A {dfeed} resource has the following properties:

`aggregations`::
  (object) If set, the {dfeed} performs aggregation searches.
  Support for aggregations is limited and should only be used with
  low cardinality data. For more information, see
  {xpack-ref}/ml-configuring-aggregation.html[Aggregating Data for Faster Performance].

`chunking_config`::
  (object) Specifies how data searches are split into time chunks.
  See <<ml-datafeed-chunking-config>>.
  For example: `{"mode": "manual", "time_span": "3h"}`

`datafeed_id`::
 (string) A numerical character string that uniquely identifies the {dfeed}.
 This property is informational; you cannot change the identifier for existing
 {dfeeds}.

`frequency`::
  (time units) The interval at which scheduled queries are made while the
  {dfeed} runs in real time. The default value is either the bucket span for short
  bucket spans, or, for longer bucket spans, a sensible fraction of the bucket
  span. For example: `150s`.

`indices`::
  (array) An array of index names. For example: `["it_ops_metrics"]`

`job_id`::
 (string) The unique identifier for the job to which the {dfeed} sends data.

`query`::
  (object) The {es} query domain-specific language (DSL). This value
  corresponds to the query object in an {es} search POST body. All the
  options that are supported by {es} can be used, as this object is
  passed verbatim to {es}. By default, this property has the following
  value: `{"match_all": {"boost": 1}}`.

`query_delay`::
  (time units) The number of seconds behind real time that data is queried. For
  example, if data from 10:04 a.m. might not be searchable in {es} until
  10:06 a.m., set this property to 120 seconds. The default value is randomly
  selected between `60s` and `120s`. This randomness improves the query
  performance when there are multiple jobs running on the same node.

`script_fields`::
  (object) Specifies scripts that evaluate custom expressions and returns
  script fields to the {dfeed}.
  The <<ml-detectorconfig,detector configuration objects>> in a job can contain
  functions that use these script fields.
  For more information, see
  {xpack-ref}/ml-configuring-transform.html[Transforming Data With Script Fields].

`scroll_size`::
  (unsigned integer) The `size` parameter that is used in {es} searches.
  The default value is `1000`.

`types`::
  (array) A list of types to search for within the specified indices. For
  example: `[]`. This property is provided for backwards compatibility with
  releases earlier than 6.0.0. For more information, see <<removal-of-types>>.

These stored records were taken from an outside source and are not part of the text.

At the ML-r²SCAN with HSE06 band edges level, Zn on K's site in K2ZnSiSe4 [Cc] (in the growth that favours it most) (remark: further charges may be stable) shows a formation energy with Fermi level at valence band top (charge -1) of 3.76 eV.
According to ML-r²SCAN with HSE06 band edges, interstitial H in CaAl4S7 [Pmn21] (in the growth that favours it most) (remark: further charges may be stable) has a formation energy with Fermi level at valence band top (charge -1) of 4.20 eV.
At the ML-r²SCAN+rVV10 with HSE06 band edges level, a C dopant on an As site in Ca6Sb2AsP [P21/c, #14] (growth conditions most conducive to defect formation) (remark: further charges may be stable) shows a formation energy with Fermi level at valence band top (charge -1) of 3.44 eV.
At the ML-r²SCAN+rVV10 with HSE06 band edges level, S vacancy in HgGa4As4S [R3m] (in the growth that favours it most) (remark: further charges may be stable) shows a formation energy with Fermi level at valence band top (charge -1) of 1.83 eV.
According to ML-r²SCAN+rVV10 with HSE06 band edges, a Si dopant on a P site in Ba2In5P5 [Pnma, #62] (growth conditions most conducive to defect formation) (remark: further charges may be stable) has a formation energy with Fermi level at valence band top (charge -1) of 0.75 eV.
At the ML-r²SCAN with HSE06 band edges level, an Ir monovacancy in IrAsS [Pbca, #61] (growth conditions most conducive to defect formation) (remark: further charges may be stable) shows a formation energy with Fermi level at valence band top (charge -1) of 4.02 eV.
At the ML-r²SCAN+rVV10 with HSE06 band edges level, a F dopant on a S site in MoSeS [P-6m2, #187] (growth conditions most conducive to defect formation) (remark: further charges may be stable) shows a formation energy with Fermi level at valence band top (charge -1) of 2.67 eV.
According to ML-r²SCAN with HSE06 band edges, an O monovacancy in spinel MnRh2O4 (growth conditions most conducive to defect formation) (remark: further charges may be stable) has a formation energy with Fermi level at valence band top (charge -1) of 3.88 eV.
At the ML-r²SCAN with HSE06 band edges level, interstitial Sn in ZnSnP2 [I-42d, #122] (growth conditions most conducive to defect formation) (remark: further charges may be stable) shows a formation energy with Fermi level at valence band top (charge -1) of 5.94 eV.
At the ML-r²SCAN with HSE06 band edges level, a Li dopant on a Zn site in ZnAlAsS [R3m, #160] (growth conditions most conducive to defect formation) (remark: further charges may be stable) shows a formation energy with Fermi level at valence band top (charge -1) of 1.37 eV.
At the ML-r²SCAN+rVV10 with HSE06 band edges level, a Cu dopant on a Sc site in ScInS3 [Cmc21, #36] (growth conditions most conducive to defect formation) (remark: further charges may be stable) shows a formation energy with Fermi level at valence band top (charge -1) of 2.08 eV.
According to ML-r²SCAN+rVV10 with HSE06 band edges, an In dopant on a Te site in CdTe [F-43m, #216] (growth conditions most conducive to defect formation) (remark: further charges may be stable) has a formation energy with Fermi level at valence band top (charge -1) of 3.12 eV.
According to ML-r²SCAN with HSE06 band edges, Cl on O's site in Sr6CaHf(BO3)6 [R-3] (in the growth that favours it most) (remark: further charges may be stable) has a formation energy with Fermi level at valence band top (charge -1) of 8.05 eV.
According to ML-r²SCAN with HSE06 band edges, a H interstitial in La2MgPtO6 [P21/c, #14] (growth conditions most conducive to defect formation) (remark: further charges may be stable) has a formation energy with Fermi level at valence band top (charge -1) of 4.63 eV.
At the ML-r²SCAN with HSE06 band edges level, interstitial H in Cd3ZnS4 [P-43m] (in the growth that favours it most) (remark: further charges may be stable) shows a formation energy with Fermi level at valence band top (charge -1) of 4.25 eV.
According to ML-r²SCAN with HSE06 band edges, a F dopant on a Se site in PtSnSe [Pca21, #29] (growth conditions most conducive to defect formation) (remark: further charges may be stable) has a formation energy with Fermi level at valence band top (charge -1) of 2.51 eV.
At the ML-r²SCAN with HSE06 band edges level, Mn on Zn's site in Zn2SeS [P-4m2] (in the growth that favours it most) (remark: further charges may be stable) shows a formation energy with Fermi level at valence band top (charge -1) of 3.43 eV.
At the ML-r²SCAN+rVV10 with HSE06 band edges level, a H interstitial in KInBr3 [P-3, #147] (growth conditions most conducive to defect formation) (remark: further charges may be stable) shows a formation energy with Fermi level at valence band top (charge -1) of 4.30 eV.
At the ML-r²SCAN+rVV10 with HSE06 band edges level, a Na dopant on a Cd site in Mg2CdZn2Se5 [I-4m2, #119] (growth conditions most conducive to defect formation) (remark: further charges may be stable) shows a formation energy with Fermi level at valence band top (charge -1) of 1.73 eV.
According to ML-r²SCAN with HSE06 band edges, interstitial Sc in Sc2O2S [P63/mmc, #194] (growth conditions most conducive to defect formation) (remark: further charges may be stable) has a formation energy with Fermi level at valence band top (charge -1) of 8.36 eV.
According to ML-r²SCAN with HSE06 band edges, a La dopant on an O site in Ag3Cu3Sb2O8 [P1, #1] (growth conditions most conducive to defect formation) (remark: further charges may be stable) has a formation energy with Fermi level at valence band top (charge -1) of 5.59 eV.
At the ML-r²SCAN+rVV10 with HSE06 band edges level, P on Se's site in Nb2Se9 [P-1] (in the growth that favours it most) (remark: further charges may be stable) shows a formation energy with Fermi level at valence band top (charge -1) of 1.71 eV.
At the ML-r²SCAN with HSE06 band edges level, Cl on S's site in Ag2BeSiS4 [Pc] (in the growth that favours it most) (remark: further charges may be stable) shows a formation energy with Fermi level at valence band top (charge -1) of 4.67 eV.
At the ML-r²SCAN with HSE06 band edges level, an O dopant on a P site in CoP3 [Im-3, #204] (growth conditions most conducive to defect formation) (remark: further charges may be stable) shows a formation energy with Fermi level at valence band top (charge -1) of 2.41 eV.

[[ml-datafeed-chunking-config]]
==== Chunking Configuration Objects

{dfeeds-cap} might be required to search over long time periods, for several months
or years. This search is split into time chunks in order to ensure the load
on {es} is managed. Chunking configuration controls how the size of these time
chunks are calculated and is an advanced configuration option.

A chunking configuration object has the following properties:

`mode`::
  There are three available modes: +
  `auto`::: The chunk size will be dynamically calculated. This is the default
  and recommended value.
  `manual`::: Chunking will be applied according to the specified `time_span`.
  `off`::: No chunking will be applied.

`time_span`::
  (time units) The time span that each search will be querying.
  This setting is only applicable when the mode is set to `manual`.
  For example: `3h`.

[float]
[[ml-datafeed-counts]]
==== {dfeed-cap} Counts

The get {dfeed} statistics API provides information about the operational
progress of a {dfeed}. All of these properties are informational; you cannot
update their values:

`assignment_explanation`::
  (string) For started {dfeeds} only, contains messages relating to the
  selection of a node.

`datafeed_id`::
 (string) A numerical character string that uniquely identifies the {dfeed}.

`node`::
  (object) The node upon which the {dfeed} is started. The {dfeed} and job will
  be on the same node.
  `id`::: The unique identifier of the node. For example,
  "0-o0tOoRTwKFZifatTWKNw".
  `name`::: The node name. For example, `0-o0tOo`.
  `ephemeral_id`::: The node ephemeral ID.
  `transport_address`::: The host and port where transport HTTP connections are
  accepted. For example, `127.0.0.1:9300`.
  `attributes`::: For example, `{"ml.max_open_jobs": "10"}`.

`state`::
  (string) The status of the {dfeed}, which can be one of the following values: +
  `started`::: The {dfeed} is actively receiving data.
  `stopped`::: The {dfeed} is stopped and will not receive data until it is
  re-started.